Shortly after the anti-Muslim CAA was enacted in December 2019, massive protests broke out across India, with overwhelming participation by Muslims. Prime Minister Narendra Modi’s Hindu supremacist government, as well as the Uttar Pradesh government of Hindu extremist Yogi Adityanath, responded with a brutal police crackdown, joined by Hindu extremist mobs. 

The CAA has been widely criticized globally, including by US lawmakers. The United States Commission on International Religious Freedom (USCIRF) had called out India for unfairly “targeting those practicing their democratic right to protest.”

Muslim father-son fined $9,300 fine for damages during anti-Muslim violence

A 12-year-old Muslim boy and his father in Madhya Pradesh’s Khargone district have been asked to pay heavy fines on the false charges of damaging public property during violence. during a Hindu religious procession in April.

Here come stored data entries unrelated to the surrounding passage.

Computed properties of Hf2ZrSiSe8 (Cm)

Hf2ZrSiSe8 was built from Hf2ZrTiO8 (Cm; itself made from HfO2 by substitution) by replacing Ti by Si, then replacing O by Se.

VASP relaxed the cell in PBE, with PBE PAW potentials (Si, Se, Zr_sv, Hf_pv), a 520 eV cutoff, Gaussian smearing of 0.02 eV. That geometry also served for the hybrid HSE06@PBE (GPAW). A copy was also relaxed with the machine-learned potential MACE-MPA-0.

Computing times, on virtual CPUs of a shared server
Method | k-points | One run
PBE (VASP) | 7×7×4 | not given
r2SCAN (VASP) | 7×7×4 | not given
HSE06@PBE (GPAW) | 4×4×2 | 15 min on 8 CPUs
MACE-MPA-0 | n/a | under 1 s on 1 CPU
One run is the wall time to compute the 12-atom cell from scratch, at fixed geometry with those k-points, plus any analysis of its bands, orbitals and charges, which differs between methods.

The HSE06@PBE k-mesh misses a band edge, which was reached by a step of 0.25 eV along the PBE bands. In PBE, the conduction edge lies off the points of symmetry and was only roughly located, which at times puts the electron mass 10% or more off. In PBE, the valence edge lies off the points of symmetry and was only roughly located, which at times puts the hole mass 10% or more off.

The crystal is monoclinic (Cm). Its primitive cell in POSCAR format:
Hf2ZrSiSe8
1.0
11.2017 -1.9292 1.128
11.2017 1.9292 1.128
-0.7163 0 7.5754
Se Si Zr Hf
8 1 1 2
Direct
0.7612 0.7612 0.7213
0.5475 0.5475 0.1742
0.461 0.461 0.8239
0.2347 0.2347 0.3482
0.173 0.173 0.9761
0.0967 0.0967 0.5889
0.9427 0.9427 0.4337
0.854 0.854 0.0821
0.1996 0.1996 0.6683
0.9686 0.9686 0.0724
0.7439 0.7439 0.103
0.5172 0.5172 0.5079

At 0 K, MACE-MPA-0 finds a vibration that is very soft or unstable.

Property | Method and value
Band gap (eV) | PBE gives 0.65, HSE06@PBE gives 1.17
Formation energy (eV/atom) | PBE gives −0.903, MACE-MPA-0 gives −0.902
Volume per atom (Å³) | PBE gives 27.54, MACE-MPA-0 gives 27.61
Harmonic-mean electron mass (m_e) | PBE gives 0.396
Harmonic-mean hole mass (m_e) | PBE gives 1.47

In PBE the gap is nearly direct; the valence edge is mainly Se p; the conduction edge is mainly Se p and Hf d.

Mg4AuCu2Al (C2/m)

This crystal was built from Sc4AuCu2Ga (R-3m) by replacing Sc by Mg, then replacing Ga by Al.

The geometry is from PBEsol (our DFT code, 420 eV cutoff) under symmetry constraints.

Computing times, on virtual CPUs of a shared AMD EPYC server
Method | k-points | One run
PBEsol (our DFT code) | 9×9×5 | 51 s on 1 CPU
MS-B86bl (VASP) | 9×9×5 | not given
r2SCAN (GPAW) | 9×9×5 | not given
HSE06 (our DFT code) | 7×7×4 | 72 s on 4 CPUs
One run is the wall time to compute the 8-atom cell from scratch, at fixed geometry with those k-points, plus any analysis of its bands, orbitals and charges, which differs between methods.

The density of states is a broadened average over interpolated bands, and can be 20% or more from the value at the Fermi level itself. The k-mesh alone can make changes of about 3% in the density of states, so its trend here is hardly resolved.

Property | PBEsol
Formation energy (eV/atom) | −0.167
Volume per atom (Å³) | 16.59
Bulk modulus (GPa) | 72
Density of states at E_F (states/eV per atom) | 0.29
Shear modulus (GPa) | 24
Debye temperature from elasticity (K) | 272
Highest phonon at Γ (cm⁻¹) | 312

It has no band gap in PBEsol. The force field EAM has no result, as its cell changes shape by over a third as it relaxes.

At 0 K, PBEsol finds no imaginary vibration at the zone centre. The hybrid HSE06 in our DFT code and the machine-learned potential PET-OMat-S relax the crystal into a higher symmetry, or very nearly so.

data_Mg4AuCu2Al
_symmetry_space_group_name_H-M 'C2/m'
_symmetry_Int_Tables_number 12
_cell_length_a 8.022
_cell_length_b 4.439
_cell_length_c 8.054
_cell_angle_alpha 90
_cell_angle_beta 112.25
_cell_angle_gamma 90
loop_
_atom_site_label
_atom_site_fract_x
_atom_site_fract_y
_atom_site_fract_z
Mg1 0.1244 0 0.3625
Mg2 0.3734 0 0.1151
Cu1 0.2345 0 0.7283
Al1 0 0.5 0.5
Au1 0 0 0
Trigonal Hf2SSe2Te from first principles

Hf2SSe2Te was modelled from Mo2SSe2Te (P3m1; itself made from MoTe2 by substitution) by replacing Mo by Hf.

Method
Structure relaxed by rev-vdW-DF2 in the program VASP. Also run on that structure: rSCAN (VASP).

Computing times, on virtual CPUs of a shared server
Method | k-points | One run
rev-vdW-DF2 (VASP) | 14×14×3 | 3.1 min on 1 CPU
rSCAN (VASP) | 14×14×3 | 10 min on 1 CPU
One run is the wall time to compute the 6-atom cell from scratch, at fixed geometry with those k-points, plus any analysis of its bands, orbitals and charges, which differs between methods.

The density of states is a broadened average over interpolated bands, and can be 20% or more from the value at the Fermi level itself. The formation energy's elemental references include the S8 molecule.

Properties
Property | Method and value
Formation energy (eV/atom) | rev-vdW-DF2 gives −1.123
Volume per atom (Å³) | rev-vdW-DF2 gives 25.25
Density of states at E_F (states/eV per atom) | rev-vdW-DF2 gives 0.35, rSCAN gives 0.28

It has no band gap in rev-vdW-DF2, and the states at the Fermi level are mainly Hf d and Te p.

Structure
data_Hf2SSe2Te
_symmetry_space_group_name_H-M 'P3m1'
_symmetry_Int_Tables_number 156
_cell_length_a 3.646
_cell_length_b 3.646
_cell_length_c 13.158
_cell_angle_alpha 90
_cell_angle_beta 90
_cell_angle_gamma 120
loop_
_atom_site_label
_atom_site_fract_x
_atom_site_fract_y
_atom_site_fract_z
S1 0.3333 0.6667 0.6221
Se1 0 0 0.3913
Se2 0.3333 0.6667 0.866
Hf1 0 0 0.735
Hf2 0.3333 0.6667 0.2693
Te1 0 0 0.1164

While the boy has been fined Indian Rupees 290,000 (USD 3,523), his father, Kalu Khan, has been fined Indian Rupees 480,000 (USD 5832) under the state’s new and controversial Prevention and Recovery of Damages to Public Property law. Khan’s Hindu neighbors had claimed he and his son had robbed and vandalized their home during the violence.

“My son is a minor. We were sleeping when the riots happened,” Khan has held.

The 12-year-old is being tried along with 270 adults, two-thirds of them Muslim. Under Indian law, a 12-year-old cannot be tried as an adult in any criminal proceeding in any Indian court and can only be tried by a juvenile justice board.

One person, a Muslim, was killed and at least 24 were injured in the anti-Muslim violence that broke out in Khargone. Ten houses were also burnt. Following the violence, authorities arbitrarily demolished homes and shops of Muslims. The selective demolitions were widely condemned by Muslim groups and rights bodies across India.

Three Muslims arrested in further crackdown against now-banned Muslim group PFI

The Kerala police have arrested three former local leaders of the now-banned Muslim group Popular Front of India (PFI) under the draconian Unlawful Activities (Prevention) Act (UAPA) for organizing protest rallies soon after the ban on the Muslim outfit. 

The crackdown on PFI has been widely condemned by civil rights groups. So far, hundreds of Muslim men have been held under draconian UAPA across India in connection with the cases related to the banned Muslim group.

Modi’s Hindu supremacist government on September 27 banned the PFI, a prominent Muslim organization. Over 350 people have been arrested in dozens of raids by the National Investigation Agency (NIA) since then.